The headline inflation rate is now just 3.4%, the lowest for two years; and today at noon the Bank of England’s monetary policy committee announces its decision on base rate.

Ben Thompson, deputy CEO at Mortgage Advice Bureau, says: “Inflation in February being just 1.4% above the Bank of England’s 2% target could be the starting gun we’ve been waiting for, in terms of getting clearer visibility on exactly when base rate may start at last to come down. 

“The last month has seen volatility in swap rates, with some lenders increasing their mortgage rates as a consequence. 

“However,  with inflationary pressures now easing, this could lead to an easing in swap rates and therefore the start of mortgage rates softening again.
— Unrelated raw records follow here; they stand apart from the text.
Simulation summary

Ru$_{2}$TiGe in Fm$\bar{3}$m, no. 225 (temperature: 300) was studied in r²SCAN (remark: without scattering by electrons), where its lattice thermal conductivity along the most conductive direction at 300 K (BTE, r2SCAN) equals 26.29 W m-1 K-1, its r2SCAN-BTE orientationally averaged lattice thermal conductivity at 300 K in the isotopically pure limit equals 33.48 W m-1 K-1, its κ$_{lat}$ along the a axis at 300 K from the phonon Boltzmann equation in r2SCAN equals 26.29 W m-1 K-1, its b-axis κ$_{l}$ at T = 300 K obtained by solving the BTE with the r²SCAN functional equals 26.29 W m-1 K-1 and its r2SCAN BTE lattice thermal conductivity along c at 300 K equals 26.29 W m-1 K-1. Measurements on Ru2TiGe (Fm-3m) find a thermal conductivity of 11.2 W/(m K) (polycrystal, 300 K, less the electrons' part, PPMS thermal transport).

CaGaAl$_{3}$ON$_{4}$ in R3m, no. 160 (temperature: 300) was studied in r²SCAN, where its lattice thermal conductivity along the most conductive direction at 300 K (BTE, r2SCAN) equals 69.16 W m-1 K-1, its r2SCAN-BTE orientationally averaged lattice thermal conductivity at 300 K in the isotopically pure limit equals 56.05 W m-1 K-1, its r2SCAN BTE 4ph share of heat-carrying phonon scattering at T = 300 K equals 4.0 %, its phonon mean-free-path at a normalised accumulated thermal conductivity of 0.5 at 300 K (Peierls–Boltzmann equation, r²SCAN) equals 67.0 nm, its κ$_{lat}$ along the a axis at 300 K from the phonon Boltzmann equation in r2SCAN equals 69.16 W m-1 K-1 and its b-axis κ$_{l}$ at T = 300 K obtained by solving the BTE with the r²SCAN functional equals 69.16 W m-1 K-1.

ZnBeO$_{2}$ in I$\bar{4}$2d, no. 122 (temperature: 300) was studied in r²SCAN, where its lattice thermal conductivity along the most conductive direction at 300 K (BTE, r2SCAN) equals 28.23 W m-1 K-1, its r2SCAN-BTE orientationally averaged lattice thermal conductivity at 300 K in the isotopically pure limit equals 28.19 W m-1 K-1, its r2SCAN BTE 4ph share of heat-carrying phonon scattering at T = 300 K equals 4.3 %, its phonon mean-free-path at a normalised accumulated thermal conductivity of 0.5 at 300 K (Peierls–Boltzmann equation, r²SCAN) equals 154.5 nm, its κ$_{lat}$ along the a axis at 300 K from the phonon Boltzmann equation in r2SCAN equals 28.23 W m-1 K-1 and its b-axis κ$_{l}$ at T = 300 K obtained by solving the BTE with the r²SCAN functional equals 28.23 W m-1 K-1.

Cs$_{2}$K$_{2}$PdPtC$_{4}$ in P4$_{1}$2$_{1}$2, no. 92 (temperature: 300) was studied in r²SCAN, where its lattice thermal conductivity along the most conductive direction at 300 K (BTE, r2SCAN) equals 2.15 W m-1 K-1, its r2SCAN-BTE orientationally averaged lattice thermal conductivity at 300 K in the isotopically pure limit equals 1.60 W m-1 K-1, its r2SCAN BTE 4ph share of heat-carrying phonon scattering at T = 300 K equals 19.6 %, its phonon mean-free-path at a normalised accumulated thermal conductivity of 0.5 at 300 K (Peierls–Boltzmann equation, r²SCAN) equals 3.7 nm, its κ$_{lat}$ along the a axis at 300 K from the phonon Boltzmann equation in r2SCAN equals 2.15 W m-1 K-1 and its b-axis κ$_{l}$ at T = 300 K obtained by solving the BTE with the r²SCAN functional equals 2.15 W m-1 K-1.

ZnCo$_{2}$S$_{3}$ in I$\bar{4}$m2, no. 119 (temperature: 300) was studied in r2SCAN+rVV10 (remark: without scattering by spins), where its lattice thermal conductivity along the most conductive direction at 300 K (BTE, r2SCAN) equals 41.40 W m-1 K-1, its r2SCAN-BTE orientationally averaged lattice thermal conductivity at 300 K in the isotopically pure limit equals 39.88 W m-1 K-1, its κ$_{lat}$ along the a axis at 300 K from the phonon Boltzmann equation in r2SCAN equals 41.40 W m-1 K-1, its b-axis κ$_{l}$ at T = 300 K obtained by solving the BTE with the r²SCAN functional equals 41.40 W m-1 K-1 and its r2SCAN BTE lattice thermal conductivity along c at 300 K equals 29.41 W m-1 K-1.

alpha-LiAlO$_{2}$ (temperature: 300) was studied in r²SCAN, where its lattice thermal conductivity along the most conductive direction at 300 K (BTE, r2SCAN) equals 30.38 W m-1 K-1, its r2SCAN-BTE orientationally averaged lattice thermal conductivity at 300 K in the isotopically pure limit equals 24.83 W m-1 K-1, its r2SCAN BTE 4ph share of heat-carrying phonon scattering at T = 300 K equals 15.3 %, its phonon mean-free-path at a normalised accumulated thermal conductivity of 0.5 at 300 K (Peierls–Boltzmann equation, r²SCAN) equals 15.8 nm, its κ$_{lat}$ along the a axis at 300 K from the phonon Boltzmann equation in r2SCAN equals 30.38 W m-1 K-1 and its b-axis κ$_{l}$ at T = 300 K obtained by solving the BTE with the r²SCAN functional equals 30.38 W m-1 K-1. In experiments on LiAlO2 (P41212), the thermal conductivity is 13.5 W/(m K) (300 K, experimental value quoted from Ortiz et al.).

Within r²SCAN, ordered Mg$_{0.5}$Zn$_{0.5}$Br$_{2}$ in P2$_{1}$/c, no. 14 is found to have a lattice thermal conductivity along the most conductive direction at 300 K (BTE, r2SCAN) of 0.80 W m-1 K-1.

AgGaTeS in Cc, no. 9 (temperature: 300) was studied in r²SCAN, where its lattice thermal conductivity along the most conductive direction at 300 K (BTE, r2SCAN) equals 1.29 W m-1 K-1, its r2SCAN-BTE orientationally averaged lattice thermal conductivity at 300 K in the isotopically pure limit equals 1.06 W m-1 K-1, its r2SCAN BTE 4ph share of heat-carrying phonon scattering at T = 300 K equals 21.4 %, its phonon mean-free-path at a normalised accumulated thermal conductivity of 0.5 at 300 K (Peierls–Boltzmann equation, r²SCAN) equals 43.9 nm, its κ$_{lat}$ along the a axis at 300 K from the phonon Boltzmann equation in r2SCAN equals 1.11 W m-1 K-1 and its b-axis κ$_{l}$ at T = 300 K obtained by solving the BTE with the r²SCAN functional equals 0.95 W m-1 K-1.

Within r2SCAN+rVV10, Cs2HgSnTe4 in I-42m (temperature: 300) is found to have a lattice thermal conductivity along the most conductive direction at 300 K (BTE, r2SCAN) of 0.91 W m-1 K-1, a r2SCAN-BTE orientationally averaged lattice thermal conductivity at 300 K in the isotopically pure limit of 0.65 W m-1 K-1, a r2SCAN BTE 4ph share of heat-carrying phonon scattering at T = 300 K of 11.0 %, a phonon mean-free-path at a normalised accumulated thermal conductivity of 0.5 at 300 K (Peierls–Boltzmann equation, r²SCAN) of 14.3 nm, a κ$_{lat}$ along the a axis at 300 K from the phonon Boltzmann equation in r2SCAN of 0.51 W m-1 K-1 and a b-axis κ$_{l}$ at T = 300 K obtained by solving the BTE with the r²SCAN functional of 0.51 W m-1 K-1.

Within r2SCAN+rVV10, AlSnGeSb in R3m, no. 160 (temperature: 300) is found to have a lattice thermal conductivity along the most conductive direction at 300 K (BTE, r2SCAN) of 28.08 W m-1 K-1, a r2SCAN-BTE orientationally averaged lattice thermal conductivity at 300 K in the isotopically pure limit of 27.58 W m-1 K-1, a r2SCAN BTE 4ph share of heat-carrying phonon scattering at T = 300 K of 14.1 %, a phonon mean-free-path at a normalised accumulated thermal conductivity of 0.5 at 300 K (Peierls–Boltzmann equation, r²SCAN) of 191.8 nm, a κ$_{lat}$ along the a axis at 300 K from the phonon Boltzmann equation in r2SCAN of 28.08 W m-1 K-1 and a b-axis κ$_{l}$ at T = 300 K obtained by solving the BTE with the r²SCAN functional of 28.08 W m-1 K-1.

Within r²SCAN, Cs$_{2}$NaAs$_{3}$O$_{9}$ in P2$_{1}$3, no. 198 (temperature: 300) is found to have a lattice thermal conductivity along the most conductive direction at 300 K (BTE, r2SCAN) of 0.38 W m-1 K-1, a r2SCAN-BTE orientationally averaged lattice thermal conductivity at 300 K in the isotopically pure limit of 0.38 W m-1 K-1, a r2SCAN BTE 4ph share of heat-carrying phonon scattering at T = 300 K of 12.0 %, a phonon mean-free-path at a normalised accumulated thermal conductivity of 0.5 at 300 K (Peierls–Boltzmann equation, r²SCAN) of 16.8 nm, a κ$_{lat}$ along the a axis at 300 K from the phonon Boltzmann equation in r2SCAN of 0.38 W m-1 K-1 and a b-axis κ$_{l}$ at T = 300 K obtained by solving the BTE with the r²SCAN functional of 0.38 W m-1 K-1.

Within r²SCAN, Rb$_{2}$TlGaTe$_{4}$ in I$\bar{4}$2m, no. 121 (temperature: 300) is found to have a lattice thermal conductivity along the most conductive direction at 300 K (BTE, r2SCAN) of 1.31 W m-1 K-1, a r2SCAN-BTE orientationally averaged lattice thermal conductivity at 300 K in the isotopically pure limit of 0.79 W m-1 K-1, a r2SCAN BTE 4ph share of heat-carrying phonon scattering at T = 300 K of 12.0 %, a phonon mean-free-path at a normalised accumulated thermal conductivity of 0.5 at 300 K (Peierls–Boltzmann equation, r²SCAN) of 16.1 nm, a κ$_{lat}$ along the a axis at 300 K from the phonon Boltzmann equation in r2SCAN of 0.52 W m-1 K-1 and a b-axis κ$_{l}$ at T = 300 K obtained by solving the BTE with the r²SCAN functional of 0.52 W m-1 K-1.

Rb2Pt3S4 in Fmmm (temperature: 300) was studied in r²SCAN, where its lattice thermal conductivity along the most conductive direction at 300 K (BTE, r2SCAN) equals 3.49 W m-1 K-1, its r2SCAN-BTE orientationally averaged lattice thermal conductivity at 300 K in the isotopically pure limit equals 2.24 W m-1 K-1, its r2SCAN BTE 4ph share of heat-carrying phonon scattering at T = 300 K equals 19.8 %, its phonon mean-free-path at a normalised accumulated thermal conductivity of 0.5 at 300 K (Peierls–Boltzmann equation, r²SCAN) equals 10.5 nm, its κ$_{lat}$ along the a axis at 300 K from the phonon Boltzmann equation in r2SCAN equals 3.49 W m-1 K-1 and its b-axis κ$_{l}$ at T = 300 K obtained by solving the BTE with the r²SCAN functional equals 2.81 W m-1 K-1.

BeAl$_{2}$S$_{4}$ in I$\bar{4}$, no. 82 (temperature: 300) was studied in r²SCAN, where its lattice thermal conductivity along the most conductive direction at 300 K (BTE, r2SCAN) equals 27.22 W m-1 K-1, its r2SCAN-BTE orientationally averaged lattice thermal conductivity at 300 K in the isotopically pure limit equals 24.50 W m-1 K-1, its r2SCAN BTE 4ph share of heat-carrying phonon scattering at T = 300 K equals 4.5 %, its phonon mean-free-path at a normalised accumulated thermal conductivity of 0.5 at 300 K (Peierls–Boltzmann equation, r²SCAN) equals 108.8 nm, its κ$_{lat}$ along the a axis at 300 K from the phonon Boltzmann equation in r2SCAN equals 22.59 W m-1 K-1 and its b-axis κ$_{l}$ at T = 300 K obtained by solving the BTE with the r²SCAN functional equals 22.59 W m-1 K-1.

HgZnSnTe$_{4}$ in P$\bar{4}$2$_{1}$m, no. 113 (temperature: 300) was studied in r2SCAN+rVV10, where its lattice thermal conductivity along the most conductive direction at 300 K (BTE, r2SCAN) equals 1.16 W m-1 K-1, its r2SCAN-BTE orientationally averaged lattice thermal conductivity at 300 K in the isotopically pure limit equals 1.10 W m-1 K-1, its r2SCAN BTE 4ph share of heat-carrying phonon scattering at T = 300 K equals 18.6 %, its phonon mean-free-path at a normalised accumulated thermal conductivity of 0.5 at 300 K (Peierls–Boltzmann equation, r²SCAN) equals 38.7 nm, its κ$_{lat}$ along the a axis at 300 K from the phonon Boltzmann equation in r2SCAN equals 1.16 W m-1 K-1 and its b-axis κ$_{l}$ at T = 300 K obtained by solving the BTE with the r²SCAN functional equals 1.16 W m-1 K-1.

Within r2SCAN+rVV10, MgSb$_{2}$I$_{2}$ in P$\bar{3}$m1, no. 164 (temperature: 300) is found to have a lattice thermal conductivity along the most conductive direction at 300 K (BTE, r2SCAN) of 6.01 W m-1 K-1, a r2SCAN-BTE orientationally averaged lattice thermal conductivity at 300 K in the isotopically pure limit of 4.22 W m-1 K-1, a r2SCAN BTE 4ph share of heat-carrying phonon scattering at T = 300 K of 17.4 %, a phonon mean-free-path at a normalised accumulated thermal conductivity of 0.5 at 300 K (Peierls–Boltzmann equation, r²SCAN) of 33.7 nm, a κ$_{lat}$ along the a axis at 300 K from the phonon Boltzmann equation in r2SCAN of 6.01 W m-1 K-1 and a b-axis κ$_{l}$ at T = 300 K obtained by solving the BTE with the r²SCAN functional of 6.01 W m-1 K-1.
compound  space group  system  theory  remark  result
alpha-quartz SiO2  -  boron dopant on a silicon site next to a germanium dopant on a silicon site (B_Si–Ge_Si), charge +1, spin 1, about C1 symmetry, nucleus: O with 2 Si at 1.59 to 1.63 Å, 2.6 Å from the atom with the most spin  r2SCAN on HSE06 geometries  HSE06, which gave the structure, may spread the hole too far  ¹⁷O quadrupole coupling constant -5.06 MHz; net spin within the atom's Voronoi cell 0.067 electrons
α-Al2O3  R-3c  interstitial Cu, charge 0, spin 1/2, about C1 symmetry, nucleus: O with 3 Al at 1.80 to 1.89 Å and 1 Cu at 2.03 Å, 2.45 Å from the atom with the most spin  DFT-HSE06  this charge is never the stable one; the sign means little, as η is near 1  ¹⁷O quadrupole coupling constant -2.27 MHz; η_Q 0.94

If this happens, it would be perfectly in time for the busy period of year for the housing market, and would also help many thousands of borrowers to re-mortgage to better rates once their current deals have come to an end.”

Simon Gammon, managing partner at Knight Frank Finance, comments: “The drop in inflation may even pave the way for a spate of cuts to mortgage rates during the coming fortnight.

“That said, these cuts will be pretty marginal. We don’t expect mortgage rates to begin falling more meaningfully unless we see an outsized drop in the annual rate of inflation during the next two releases, or until the Bank of England begins cutting the base rate.”

Nicholas Hyett, Investment Manager, Wealth Club, wades in with this: “After a brief blip, the UK is back on the disinflationary slide.

“That, together with the news the economy fell into recession at the back end of last year, will make it easier for the Bank of England to consider rate cuts  – though we still think central bankers will ultimately choose to leave rates unchanged in March.

“Inflation may be moving lower, but it’s still some 70% above target. The recent fall is being driven largely by global food prices, which could prove highly volatile, and core inflation remains higher – although it too is falling.”